The gun at the restaurant contains: RC, Diet Rite, 7-Up, Grape Soda, Green River, club soda, lemonade, iced tea, water, and Dr. Pepper. It was pretty nasty. The overpowering flavor for me was Grape, which made it slightly more bearable.

Fun factor: 7

#92- Resident Loser

There’s a newspaper in Chicago, The RedEye, that contains a daily Sodoku puzzle. Apparently the publication has been lucrative for the outfit, because they seem to have some extra cash laying around to pay a staff member whose title is “Resident Sodoku Ninja.” I imagine his cubicle is probably right next to the Resident Butthole Sniffer. This man does the Soduku puzzle every day and times himself. The challenge each day to the readers is to beat his time. I’ve never actually timed myself, so today:

I challenged the Sodoku Ninja’s time.

I’ve seen his times range from 3 to 18 minutes whenever I happen to check out this paper, but today it was an astonishing 59 minutes. The puzzle was rated with difficulty of 6 stars- another staggering number I’d never seen. I thought I would kick the SN’s ass, but instead I finished in 69 minutes. And then I spent the next 69 minutes being depressed that I had spent 69 minutes of my Sunday doing a Sodoku puzzle.

Fun factor: 6

#91- Worst Idea EVER

I’ll get right to the point:

I attempted to do the Master Cleanse.

A terrible, terrible idea.  I thought it would make me feel great to have a good cleanse.  The idea is you drink a concoction comprised of fresh lemon juice, maple syrup, distilled water, and cayenne pepper for 7-10 days.  Yes, it’s very extreme, but I had done some research and spoken to many people who had done it and the common theme was that you feel incredible after doing it.  

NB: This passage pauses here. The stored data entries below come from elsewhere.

DFT results

formula, symmetry, method, calculated band gap [eV]
AgMn2PaO6, R3, DFT-HSE06, 1.6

Computed values

| Formula | Symmetry | Theory | Remark | Highest Γ-point phonon frequency [1/cm] | measured |
|---|---|---|---|---|---|
| Zn4SnSe5 | I4/mmm | MACE-MPA-0 (machine-learned potential) | without LO-TO splitting | 172 | - |
| t-ZrO2 | - | r²SCAN | without LO-TO splitting | 647 | highest zone-centre phonon 648 cm⁻¹ (tetragonal, powder, Raman spectroscopy) |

Q: What does r2SCAN meta-GGA give for Sc6As5Te in C2/m?
A: The ε′(633 nm) is 11 and the imaginary part of the relative permittivity at 633 nm is 11.

Task: estimate the r2SCAN meta-GGA result for Ni<sub>2</sub>ZrLaAs<sub>2</sub> in No. 164.
Answer: ε′(633 nm) 4.6 and imaginary part of the relative permittivity at 633 nm 14

Q: What does r2SCAN meta-GGA give for CaAu2GaAl in P4/nmm?
A: The ε′(633 nm) is -10 and the imaginary part of the relative permittivity at 633 nm is 15.

Q: What does r2SCAN meta-GGA give for Au<sub>3</sub>RhCa<sub>2</sub>Ge<sub>4</sub> in No. 115?
A: The ε′(633 nm) is -6.5 and the imaginary part of the relative permittivity at 633 nm is 10.

Task: estimate the r2SCAN meta-GGA result for BiPt<sub>9</sub>Y<sub>2</sub> in No. 123.
Answer: ε′(633 nm) 10 and imaginary part of the relative permittivity at 633 nm 26

Task: estimate the r2SCAN meta-GGA result for Pd<sub>4</sub>ScSr<sub>2</sub>Ge<sub>3</sub> in No. 115.
Answer: ε′(633 nm) -5.5 and imaginary part of the relative permittivity at 633 nm 11

Q: What does r2SCAN meta-GGA give for Cu<sub>4</sub>RbSe<sub>3</sub> in No. 123?
A: The ε′(633 nm) is 5.3 and the imaginary part of the relative permittivity at 633 nm is 1.9.

Task: estimate the r2SCAN meta-GGA result for AlHfSi in No. 63.
Answer: ε′(633 nm) 11 and imaginary part of the relative permittivity at 633 nm 18

Task: estimate the r2SCAN meta-GGA result for AlGa<sub>9</sub>Zn<sub>2</sub> in No. 123.
Answer: ε′(633 nm) -47 and imaginary part of the relative permittivity at 633 nm 19

Q: What does r2SCAN meta-GGA give for Ag<sub>3</sub>Pd<sub>2</sub>Ba in No. 191?
A: The ε′(633 nm) is -4.7 and the imaginary part of the relative permittivity at 633 nm is 10.

Q: What does r2SCAN meta-GGA give for AgMg<sub>3</sub>Ba<sub>2</sub> in No. 166?
A: The ε′(633 nm) is -13 and the imaginary part of the relative permittivity at 633 nm is 11.

Task: estimate the r2SCAN meta-GGA result for Zn<sub>3</sub>PdSr<sub>2</sub> in No. 69.
Answer: ε′(633 nm) -12 and imaginary part of the relative permittivity at 633 nm 9.0

Q: What does r2SCAN meta-GGA give for SrMgIn2Ga in I-4m2?
A: The ε′(633 nm) is -2.3 and the imaginary part of the relative permittivity at 633 nm is 32.

Task: estimate the r²SCAN+rVV10 result for LaCa<sub>3</sub>Se<sub>4</sub> in No. 65.
Answer: ε′(633 nm) 2.8 and imaginary part of the relative permittivity at 633 nm 0.77

Q: What does r2SCAN meta-GGA give for AgNiSr<sub>2</sub> in No. 38?
A: The ε′(633 nm) is -4.2 and the imaginary part of the relative permittivity at 633 nm is 14.

Q: What does r2SCAN meta-GGA give for Zn<sub>6</sub>PdSr<sub>2</sub> in No. 164?
A: The ε′(633 nm) is -18 and the imaginary part of the relative permittivity at 633 nm is 18.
Q: What does r2SCAN meta-GGA give for TbMoFe11 (Imm2) (remark: 4f moments left out)?
A: The largest atomic moment is 2.95 μB, the magnetisation is 1.74 T, the size of the spin polarisation at Fermi level is 4 % and the lead of parallel spins over the best other order is 63 meV per magnetic atom.

In the lab, As2NiO6 (P-31m) shows an ordered moment of 2.11 μB (for Ni, neutron powder diffraction).
Task: estimate the r2SCAN+U result for As2NiO6 (#162).
Answer: largest atomic moment 1.75 μB, magnetisation 0.00 T and lead of parallel spins over the best other order -6 meV per magnetic atom

Q: What does r2SCAN meta-GGA give for Ti3Pd4Zn4 (C2/m)?
A: The largest atomic moment is 0.57 μB, the magnetisation is 0.00 T, the size of the spin polarisation at Fermi level is 0.00 % and the lead of parallel spins over the best other order is -5 meV per magnetic atom.

Q: What does r2SCAN meta-GGA give for MgScZr (#139)?
A: The largest atomic moment is 0.36 μB, the magnetisation is 0.00 T, the size of the spin polarisation at Fermi level is 0.00 % and the lead of parallel spins over the best other order is -14 meV per magnetic atom.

Calculated properties

Na3Ag2AuF6 [C2/m] | r²SCAN | ΔEf: -2.0 eV per atom
MgPb4Se5 [Immm] | r²SCAN | ΔEf: -0.8 eV per atom
Hg4SeTe3 [P3m1] | MACE-MPA-0 (machine-learned potential) | ΔEf: -0.2 eV per atom
La2CuPtAu2Ge4 [C222] | HSE06 | ΔEf: -0.7 eV per atom
Mn3Ga2Al [Cmmm] | mBEEF (remark: doubtful: it includes the strain energy of another functional's geometry) | ΔEf: -0.2 eV per atom
MgZnHg2O4 [P-1] | AM05 | ΔEf: -1.2 eV per atom
SrPbCdO2Cl2 [Cm] | SCAN+rVV10 | ΔEf: -2.0 eV per atom
Lu5In [P4/mmm] | SevenNet-0 (machine-learned potential) | ΔEf: -0.2 eV per atom
CdHg2ZnS4 [Cm] | r²SCAN | ΔEf: -0.6 eV per atom
Tl2SnCd2Te4 [C2/m] | PET-OMAD-S (machine-learned potential) | ΔEf: -0.3 eV per atom
MgHg3ZnTe5 [R3m] | HSE06 | ΔEf: -0.5 eV per atom
ScInN2 [Cm] | LDA (remark: doubtful: it includes the strain energy of another functional's geometry) | ΔEf: -1.1 eV per atom
WIrCu [P4/nmm] | PET-OMat-S (machine-learned potential) | ΔEf: 0.0 eV per atom
Ga3AlAs2Sb2 [P3m1] | r²SCAN | ΔEf: -0.3 eV per atom
Po3Se4S2 [P1] | HSE06+D3(BJ) | ΔEf: -0.1 eV per atom
KMnF2Cl2 [P4/mmm] | r2SCAN-L | ΔEf: -2.2 eV per atom
Ti3S3Se2Te [R3] | r2SCAN+D3(BJ) | ΔEf: -1.4 eV per atom
CdPbS2 [P4/mmm] | optB88-vdW | ΔEf: -0.7 eV per atom
BaSrPBr [R3m] | LAK | ΔEf: -1.8 eV per atom
ordered Mg0.4Zn0.6O [I-4m2] | r²SCAN | ΔEf: -2.2 eV per atom
RuPdGa2 [Fm-3m] | HSE06 | ΔEf: -0.6 eV per atom
Rb4TlBr5 [I4] | HSE06 | ΔEf: -1.7 eV per atom
NiInSn [I4/mmm] | LDA | ΔEf: -0.2 eV per atom
GaAl2AsP2 [Cm] | LDA (remark: doubtful: it includes the strain energy of another functional's geometry) | ΔEf: -0.5 eV per atom
HfTaNbC3 [I4mm] | r2SCAN+D3(BJ)+SOC | ΔEf: -0.9 eV per atom
MnCu2SnTe3Se [Cm] | r²SCAN | ΔEf: -0.3 eV per atom
YAlO2S [P4mm] | LAK | ΔEf: -3.1 eV per atom
Nb2TeSe3 [P3m1] | r2SCAN+D3(BJ) | ΔEf: -0.9 eV per atom
Ge2SnTe4 [C2/m] | LDA (remark: doubtful: it includes the strain energy of another functional's geometry) | ΔEf: -0.1 eV per atom
α-calcium hydride | PET-OMAD-S (machine-learned potential) | ΔEf: -0.6 eV per atom [lab value: formation enthalpy -0.652 eV/atom (orthorhombic, C29 type)]
Hf3Ta2NbC6 [P-3m1] | rSCAN | ΔEf: -1.0 eV per atom
Fr2K2OCl2 [I4/mmm] | HSE06 | ΔEf: -1.6 eV per atom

Computed values

DFT-LDA run on tetragonal RbMgTlF4 (space group I4mm, No. 107), under biaxial strain of +1.2% in the (001) plane finished: atomic volume = 15.3 Å^3/atom
HSE run on rhombohedral Ta2W3Mn (space group R-3m, No. 166) (remark: doubtful) finished: elastic stiffness coefficient c44 = 65.48 GPa, isotropic Poisson ratio (VRH) = 0.333, longitudinal sound velocity v_l (polycrystalline) = 4.715 km/s, S-wave velocity of the polycrystalline material = 2.362 km/s, θ_D from elastic constants = 308.7 K
HSE run on orthorhombic Al3Ga2N4P (space group Imm2, No. 44) finished: longitudinal sound velocity v_l (polycrystalline) = 8.534 km/s, S-wave velocity of the polycrystalline material = 4.917 km/s, θ_D from elastic constants = 705.1 K
r²SCAN run on Mg3HgTe4 (space group P-43m) finished: calculated minimum vertical band gap = 1.558 eV
DFT-LDA run on hexagonal TiZrWN3 (space group P-6, No. 174), constrained to the TiNbWN3 lattice finished: electronic density of states near the Fermi level (within about 0.2 eV) = 0.500 states/eV per atom
vdW-DF3-opt1 run on graphite (carbon) (space group P63/mmc, No. 194), [1-100] axis strained uniaxially by -1% finished: atomic volume = 8.6 Å^3/atom [experiment: unstrained C (P63/mmc): volume 8.82 Å³/atom (diffraction)]
MS2 run on hexagonal copper trifluoride (space group P6322, No. 182), under biaxial strain of -1% in the (10-10) plane finished: calculated bandgap energy = 0.00 eV
r²SCAN run on Mg2SiO4 (space group Fd-3m), +1.5% uniaxial strain along [111] (remark: without LO-TO splitting) finished: maximum zone-center phonon frequency (no LO-TO splitting) = 829 cm-1 [experiment: unstrained Mg2SiO4 (Fd-3m): highest zone-centre phonon 834 cm⁻¹ (Raman)]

Day one was a success, but I was so crabby and tired it was ridiculous.  The work day was okay, but once I was home, it was all downhill.  I had BAD, BAD thoughts toward Dr. Stanley Burroughs, the creator of the cleanse.  I wish I could’ve reached the stage of enlightenment that I had hoped for, instead I celebrated the next day with a bag of M&M’s and a peanut butter brownie. 

Fun Factor: 0

#90- Man vs. Machine- an audience poll. Please vote so the winner may accordingly abuse bragging rights…

Tonight, Nick and I had a cook-off. He cooked salmon, and I cooked salmon. He grilled his and:

I cooked salmon in a dishwasher.

First, I buttered the foil and placed the salmon fillet on it. I squeezed a little lemon juice on it at this point too.

Then I made a cute little envelope with the foil, making sure that no air gaps existed.

Then I placed it in the dishwasher (no soap), closed the door, and put it on the hot, normal cycle.

Nick’s creation (BELOW): Grilled salmon and asparagus, roasted scallions, all served on a bed of crushed coriander and red chili pepper rice pilaf, and plated with a foam infusion of orange and ginger.

Mine (BELOW): Buttered dishwasher-steamed salmon fillet served with a lime-infused Palmolive elixir.

So, who wins? Without injecting any bias, might I gingerly mention that one of us does NOT attend culinary school.

Fun factor: 8

#89- Apartment Crawl

Yesterday Katie, Emily and I had irrational fears of being alone. We went to afternoon tea, as we do most days, and we surely couldn’t go to the bar in our tea garb, so we were forced to go our separate ways to change clothes and meet back up again at a bar to send two of our friends off to Colorado. To remedy this dilemma, we concocted a plan and:

I went on an apartment crawl.

We went to Emily’s place first and drank a beer while she changed. Then we headed to my place, and then to Katie’s, enjoying a beverage at each joint. It was impromptu and fun, while still serving its purpose.

Fun factor: 8

#88- High Society

We wanted to do something different for Emily’s birthday this year, so:

I had formal afternoon tea.

We went to the Drake Hotel, where we proceeded to order our tea flavors and enjoy tiny sandwiches, scones, and desserts. Katie chose pear caramel tea, the birthday girl chose Earl Grey; I chose a variety of green tea called gunpowder. It was yummy and the food was really good. There was a woman playing the harp to serve as the background music. I would definitely recommend doing this if you live in Chicago- if you live somewhere else, find a place near you that offers tea service. To have a similar experience, avoid places ending in “mart” or those that have a drive through.